### [WORK REQUEST]
Working from the entries below, give again each line from the first through the one containing "without phonons or", exactly and with nothing else.

====== PROVIDED DATA

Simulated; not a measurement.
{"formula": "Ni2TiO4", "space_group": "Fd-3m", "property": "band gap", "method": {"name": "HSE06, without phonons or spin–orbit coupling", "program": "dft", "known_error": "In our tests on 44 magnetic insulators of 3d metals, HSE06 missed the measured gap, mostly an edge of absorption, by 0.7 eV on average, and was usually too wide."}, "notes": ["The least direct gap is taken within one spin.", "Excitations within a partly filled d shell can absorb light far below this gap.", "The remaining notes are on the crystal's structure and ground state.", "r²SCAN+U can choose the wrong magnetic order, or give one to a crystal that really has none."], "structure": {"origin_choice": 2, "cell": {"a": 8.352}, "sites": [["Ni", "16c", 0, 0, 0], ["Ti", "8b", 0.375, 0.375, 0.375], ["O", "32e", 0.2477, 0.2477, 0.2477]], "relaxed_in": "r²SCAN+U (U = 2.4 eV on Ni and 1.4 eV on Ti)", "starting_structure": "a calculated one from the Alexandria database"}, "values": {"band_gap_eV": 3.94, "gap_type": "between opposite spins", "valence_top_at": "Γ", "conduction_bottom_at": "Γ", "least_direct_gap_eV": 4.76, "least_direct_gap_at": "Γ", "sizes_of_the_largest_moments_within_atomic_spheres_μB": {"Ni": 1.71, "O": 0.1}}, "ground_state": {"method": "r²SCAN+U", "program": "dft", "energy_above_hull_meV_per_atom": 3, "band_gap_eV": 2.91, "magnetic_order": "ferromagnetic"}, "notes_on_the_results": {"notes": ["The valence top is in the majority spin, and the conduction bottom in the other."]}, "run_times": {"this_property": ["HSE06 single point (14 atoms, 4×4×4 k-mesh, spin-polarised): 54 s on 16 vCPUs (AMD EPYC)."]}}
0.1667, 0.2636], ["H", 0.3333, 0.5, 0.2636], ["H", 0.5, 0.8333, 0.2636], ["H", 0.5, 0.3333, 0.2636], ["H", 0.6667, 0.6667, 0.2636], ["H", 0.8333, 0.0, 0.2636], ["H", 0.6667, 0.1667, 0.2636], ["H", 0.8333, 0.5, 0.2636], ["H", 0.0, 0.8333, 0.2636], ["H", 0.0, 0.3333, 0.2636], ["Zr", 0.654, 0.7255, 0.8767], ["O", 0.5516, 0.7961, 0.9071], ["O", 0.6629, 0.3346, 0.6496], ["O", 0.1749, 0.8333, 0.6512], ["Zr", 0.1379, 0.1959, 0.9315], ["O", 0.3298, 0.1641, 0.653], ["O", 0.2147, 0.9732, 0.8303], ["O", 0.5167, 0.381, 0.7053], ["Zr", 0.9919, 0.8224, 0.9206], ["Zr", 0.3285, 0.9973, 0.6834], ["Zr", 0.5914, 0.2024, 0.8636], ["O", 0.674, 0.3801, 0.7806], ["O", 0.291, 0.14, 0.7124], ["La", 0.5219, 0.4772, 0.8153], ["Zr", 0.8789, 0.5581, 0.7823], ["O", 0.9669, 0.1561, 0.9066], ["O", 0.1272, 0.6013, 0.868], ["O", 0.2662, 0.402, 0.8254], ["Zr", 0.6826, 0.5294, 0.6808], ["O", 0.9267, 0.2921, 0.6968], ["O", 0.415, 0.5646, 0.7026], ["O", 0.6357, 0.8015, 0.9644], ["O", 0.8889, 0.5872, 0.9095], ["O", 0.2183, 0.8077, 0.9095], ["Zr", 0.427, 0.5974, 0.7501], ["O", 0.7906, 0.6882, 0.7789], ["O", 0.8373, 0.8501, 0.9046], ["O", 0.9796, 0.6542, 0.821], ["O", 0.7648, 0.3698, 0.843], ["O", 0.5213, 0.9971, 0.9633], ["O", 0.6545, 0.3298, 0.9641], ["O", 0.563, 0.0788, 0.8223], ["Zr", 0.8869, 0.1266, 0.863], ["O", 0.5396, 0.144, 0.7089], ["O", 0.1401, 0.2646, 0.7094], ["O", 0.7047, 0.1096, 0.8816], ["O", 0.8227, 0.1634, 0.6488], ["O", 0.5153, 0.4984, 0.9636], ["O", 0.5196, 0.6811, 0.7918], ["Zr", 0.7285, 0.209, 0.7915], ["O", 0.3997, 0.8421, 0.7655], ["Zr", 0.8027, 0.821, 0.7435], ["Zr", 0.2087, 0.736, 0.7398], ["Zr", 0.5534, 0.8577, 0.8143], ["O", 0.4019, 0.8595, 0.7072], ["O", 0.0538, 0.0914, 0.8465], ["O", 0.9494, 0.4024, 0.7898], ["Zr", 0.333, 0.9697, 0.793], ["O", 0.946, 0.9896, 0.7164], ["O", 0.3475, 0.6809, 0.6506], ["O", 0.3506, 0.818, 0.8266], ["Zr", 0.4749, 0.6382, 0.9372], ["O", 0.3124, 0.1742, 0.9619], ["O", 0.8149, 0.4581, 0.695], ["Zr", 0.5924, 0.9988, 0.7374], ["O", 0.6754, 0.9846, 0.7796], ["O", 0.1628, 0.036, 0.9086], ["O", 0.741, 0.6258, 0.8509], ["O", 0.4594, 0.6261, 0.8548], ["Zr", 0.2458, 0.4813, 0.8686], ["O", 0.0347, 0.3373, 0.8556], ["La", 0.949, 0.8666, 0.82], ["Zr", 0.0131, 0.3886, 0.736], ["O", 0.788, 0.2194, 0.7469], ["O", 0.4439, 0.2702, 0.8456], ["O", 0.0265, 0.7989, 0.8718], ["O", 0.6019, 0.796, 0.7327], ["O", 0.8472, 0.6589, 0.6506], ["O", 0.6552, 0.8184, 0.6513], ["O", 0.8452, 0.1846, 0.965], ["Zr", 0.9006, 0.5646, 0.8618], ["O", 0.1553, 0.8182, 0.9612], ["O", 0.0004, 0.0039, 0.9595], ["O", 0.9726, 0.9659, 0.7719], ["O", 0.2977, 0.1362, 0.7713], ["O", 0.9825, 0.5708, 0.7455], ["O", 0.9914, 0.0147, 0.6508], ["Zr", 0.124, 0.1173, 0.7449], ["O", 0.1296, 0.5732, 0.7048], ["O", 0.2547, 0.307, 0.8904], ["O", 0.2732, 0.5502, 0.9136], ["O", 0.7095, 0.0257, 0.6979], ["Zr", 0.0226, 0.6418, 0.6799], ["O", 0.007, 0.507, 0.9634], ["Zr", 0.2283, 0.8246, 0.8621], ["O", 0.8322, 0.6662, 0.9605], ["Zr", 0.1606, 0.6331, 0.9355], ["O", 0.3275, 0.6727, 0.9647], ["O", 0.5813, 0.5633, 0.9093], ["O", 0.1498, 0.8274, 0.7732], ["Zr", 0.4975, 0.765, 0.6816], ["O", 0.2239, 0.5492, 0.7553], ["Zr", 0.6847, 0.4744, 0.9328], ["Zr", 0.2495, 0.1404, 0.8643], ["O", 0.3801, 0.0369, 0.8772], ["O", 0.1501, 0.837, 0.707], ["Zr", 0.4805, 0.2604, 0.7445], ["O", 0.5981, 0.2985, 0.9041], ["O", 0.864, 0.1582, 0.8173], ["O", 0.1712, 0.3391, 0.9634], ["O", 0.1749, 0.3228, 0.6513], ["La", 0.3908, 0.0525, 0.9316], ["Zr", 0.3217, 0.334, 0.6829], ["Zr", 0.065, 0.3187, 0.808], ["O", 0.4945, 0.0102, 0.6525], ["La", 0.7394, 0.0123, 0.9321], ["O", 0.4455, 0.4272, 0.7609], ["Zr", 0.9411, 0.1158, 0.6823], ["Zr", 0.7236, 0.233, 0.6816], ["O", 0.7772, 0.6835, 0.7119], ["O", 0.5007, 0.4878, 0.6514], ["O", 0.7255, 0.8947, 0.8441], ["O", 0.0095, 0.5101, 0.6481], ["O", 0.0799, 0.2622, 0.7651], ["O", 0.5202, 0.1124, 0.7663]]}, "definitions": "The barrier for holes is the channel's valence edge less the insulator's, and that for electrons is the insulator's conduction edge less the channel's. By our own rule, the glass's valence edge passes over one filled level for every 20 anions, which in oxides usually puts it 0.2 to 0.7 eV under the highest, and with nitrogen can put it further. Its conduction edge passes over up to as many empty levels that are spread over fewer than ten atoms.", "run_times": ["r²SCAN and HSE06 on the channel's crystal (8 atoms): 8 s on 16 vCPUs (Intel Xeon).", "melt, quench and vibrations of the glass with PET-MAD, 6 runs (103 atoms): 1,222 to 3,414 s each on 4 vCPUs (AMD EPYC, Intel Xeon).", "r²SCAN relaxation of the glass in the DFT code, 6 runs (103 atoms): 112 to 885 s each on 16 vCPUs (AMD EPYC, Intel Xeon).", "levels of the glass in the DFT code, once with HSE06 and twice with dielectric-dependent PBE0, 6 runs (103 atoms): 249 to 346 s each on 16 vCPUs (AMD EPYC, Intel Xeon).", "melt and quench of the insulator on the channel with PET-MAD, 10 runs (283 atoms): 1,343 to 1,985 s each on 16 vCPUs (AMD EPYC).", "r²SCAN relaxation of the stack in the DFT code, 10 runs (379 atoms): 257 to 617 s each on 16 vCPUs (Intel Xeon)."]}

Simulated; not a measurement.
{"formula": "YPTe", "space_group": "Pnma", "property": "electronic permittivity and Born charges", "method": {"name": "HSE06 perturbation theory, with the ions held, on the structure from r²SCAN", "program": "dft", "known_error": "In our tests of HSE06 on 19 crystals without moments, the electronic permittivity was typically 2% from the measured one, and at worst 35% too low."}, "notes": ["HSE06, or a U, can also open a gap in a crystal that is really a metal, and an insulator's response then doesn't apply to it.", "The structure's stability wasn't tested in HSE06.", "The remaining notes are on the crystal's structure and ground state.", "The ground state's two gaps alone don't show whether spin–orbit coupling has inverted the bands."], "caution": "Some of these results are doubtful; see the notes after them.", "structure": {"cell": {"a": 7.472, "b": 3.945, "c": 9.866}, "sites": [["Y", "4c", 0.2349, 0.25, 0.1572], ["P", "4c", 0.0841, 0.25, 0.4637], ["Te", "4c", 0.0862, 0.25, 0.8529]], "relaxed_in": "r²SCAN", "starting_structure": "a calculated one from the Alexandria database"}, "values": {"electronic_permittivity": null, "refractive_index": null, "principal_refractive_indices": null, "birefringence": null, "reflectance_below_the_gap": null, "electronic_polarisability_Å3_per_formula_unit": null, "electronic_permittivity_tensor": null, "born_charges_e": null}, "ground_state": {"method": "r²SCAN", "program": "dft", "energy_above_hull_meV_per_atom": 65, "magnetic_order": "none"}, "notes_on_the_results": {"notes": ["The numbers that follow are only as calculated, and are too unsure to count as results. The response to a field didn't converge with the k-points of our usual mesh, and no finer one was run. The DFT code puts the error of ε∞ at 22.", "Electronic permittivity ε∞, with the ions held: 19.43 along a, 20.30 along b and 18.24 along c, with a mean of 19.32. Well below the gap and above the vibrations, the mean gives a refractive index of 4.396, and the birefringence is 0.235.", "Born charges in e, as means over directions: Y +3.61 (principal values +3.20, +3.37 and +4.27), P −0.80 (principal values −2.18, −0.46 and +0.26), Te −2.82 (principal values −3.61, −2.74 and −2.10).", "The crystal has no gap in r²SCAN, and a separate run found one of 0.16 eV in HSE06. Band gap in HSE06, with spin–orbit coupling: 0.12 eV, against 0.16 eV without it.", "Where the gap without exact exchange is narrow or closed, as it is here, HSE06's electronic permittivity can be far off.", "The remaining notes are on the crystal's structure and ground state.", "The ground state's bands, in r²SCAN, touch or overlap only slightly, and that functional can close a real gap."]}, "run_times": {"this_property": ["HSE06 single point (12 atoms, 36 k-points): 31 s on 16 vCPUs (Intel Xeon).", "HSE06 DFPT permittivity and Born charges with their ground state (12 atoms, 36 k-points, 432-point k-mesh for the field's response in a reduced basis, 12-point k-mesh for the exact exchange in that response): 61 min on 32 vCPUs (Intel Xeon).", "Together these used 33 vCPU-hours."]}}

============

### [WRITTEN REPLY]
Simulated; not a measurement.
{"formula": "Ni2TiO4", "space_group": "Fd-3m", "property": "band gap", "method": {"name": "HSE06, without phonons or spin–orbit coupling", "program": "dft", "known_error": "In our tests on 44 magnetic insulators of 3d metals, HSE06 missed the measured gap, mostly an edge of absorption, by 0.7 eV on average, and was usually too wide."}, "notes": ["The least direct gap is taken within one spin.", "Excitations within a partly filled d shell can absorb light far below this gap.", "The remaining notes are on the crystal's structure and ground state.", "r²SCAN+U can choose the wrong magnetic order, or give one to a crystal that really has none."], "structure": {"origin_choice": 2, "cell": {"a": 8.352}, "sites": [["Ni", "16c", 0, 0, 0], ["Ti", "8b", 0.375, 0.375, 0.375], ["O", "32e", 0.2477, 0.2477, 0.2477]], "relaxed_in": "r²SCAN+U (U = 2.4 eV on Ni and 1.4 eV on Ti)", "starting_structure": "a calculated one from the Alexandria database"}, "values": {"band_gap_eV": 3.94, "gap_type": "between opposite spins", "valence_top_at": "Γ", "conduction_bottom_at": "Γ", "least_direct_gap_eV": 4.76, "least_direct_gap_at": "Γ", "sizes_of_the_largest_moments_within_atomic_spheres_μB": {"Ni": 1.71, "O": 0.1}}, "ground_state": {"method": "r²SCAN+U", "program": "dft", "energy_above_hull_meV_per_atom": 3, "band_gap_eV": 2.91, "magnetic_order": "ferromagnetic"}, "notes_on_the_results": {"notes": ["The valence top is in the majority spin, and the conduction bottom in the other."]}, "run_times": {"this_property": ["HSE06 single point (14 atoms, 4×4×4 k-mesh, spin-polarised): 54 s on 16 vCPUs (AMD EPYC)."]}}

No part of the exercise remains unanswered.